I did something similar
Back in 1993 we got a "Cubital" rapid prototyping machine, at the Alberta Research Council, which cost over $1 million and was approximately the size of a Buick (think of a Buick that got compressed in a wrecker), and which came all the way from Israel. I was an intern in the "mantech" manufacturing technologies group which acquired this beast, so I was tasked with marketing this thing all across North America. Being a BBS guy, and this being pre-internet era, my idea was to get a Fax Modem on the PC and hit all the aerospace manufacturers, defense, automotive, and anybody else I could think of. NASA, etc. So I created a dialing list of about 500 fax phone numbers and prepared this page on Aldus Pagemaker on the Mac describing this new rapid prototype, "additive manufacturing" technology that we got up in Alberta, and hit "send". Of course, long distance is cheaper overnight so that's when the autodialer went off. Well, a couple weeks later we got the phone bill, and my boss was surprised how much repeatedly failing fax transmissions could rack up that quickly. I forget the exact number, but it was a couple thousand at least. Anyway so much for that.

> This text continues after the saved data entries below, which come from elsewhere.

Simulation summary

Compound  Symmetry  Functional  Result
PbSn2GeTe4  #10  r2SCAN+rVV10  effective mass m_n* for electrons 19° away from the c axis 0.10 m0; m_n* at 19° to the bc-plane normal 0.16 m0; effective mass of electrons along the crystallographic b axis 0.28 m0
Tl2HgSnCl4  #12  r2SCAN+rVV10  effective mass of electrons along the crystallographic b axis 0.32 m0; electron effective mass along [101] 0.37 m0; effective mass m_n* for electrons 20° away from the c axis 0.52 m0
K5AuP2  P63/mmc  r2SCAN+rVV10  m_e* in the ab plane 0.41 m0; c-axis electron effective mass 0.23 m0
GeS  P42/mnm  r²SCAN  m_e* in the ab plane 0.35 m0; c-axis electron effective mass 0.28 m0
BaSrTcO4  #107  r²SCAN  m_e* in the ab plane 1.4 m0; c-axis electron effective mass 1.3 m0
TlErP2Se6  P21  r2SCAN+rVV10  electron mass 17° off the a-axis 1.0 m0; effective mass of electrons along the crystallographic b axis 1.6 m0; m_e* (17° from c*) 2.5 m0
KPbTbCl6  #163  r2SCAN+rVV10  m_e* in the ab plane 2.7 m0; c-axis electron effective mass 3.5 m0
CsLa2AgS4  Cmcm  r2SCAN+rVV10  conduction-band effective mass along a 0.47 m0; effective mass of electrons along the crystallographic b axis 1.2 m0; c-axis electron effective mass 3.0 m0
## TaAlW6 (P4/mmm, no. 123)
DFT (r2SCAN) results
remark: doubtful
near-Fermi-level density of states (DOS, window half-width ≈ 0.2 eV): 0.693 states/eV per atom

(So anyway, this technology morphed from "rapid prototyping" to "3d printing" which is practically ubiquitous today. Being a government initiative it wasn't meant to be a "profitable" venture, or to compete with the private sector, but let's say the technology matured very very rapidly and the Cubital machine became obsolete very quickly, and kinda worthless very quickly. But it made very, very, very good parts, and you take guys like GM and NASA and they generally have their own $1 million budget if they thought it was important enough. I left to go finish my degree, Mantech got dissolved, my boss was summarily fired, and even ARC got recycled into Alberta Innovates today. Fun time! The only other time I heard of ridiculous phone bills was my buddy running a Fido Net node, again pre-internet, which would ferry email between cities. I think his monthly long distance bill was like $80 or something which supposedly would be paid by the Fido Net enthusiasts, I never heard how well that worked.)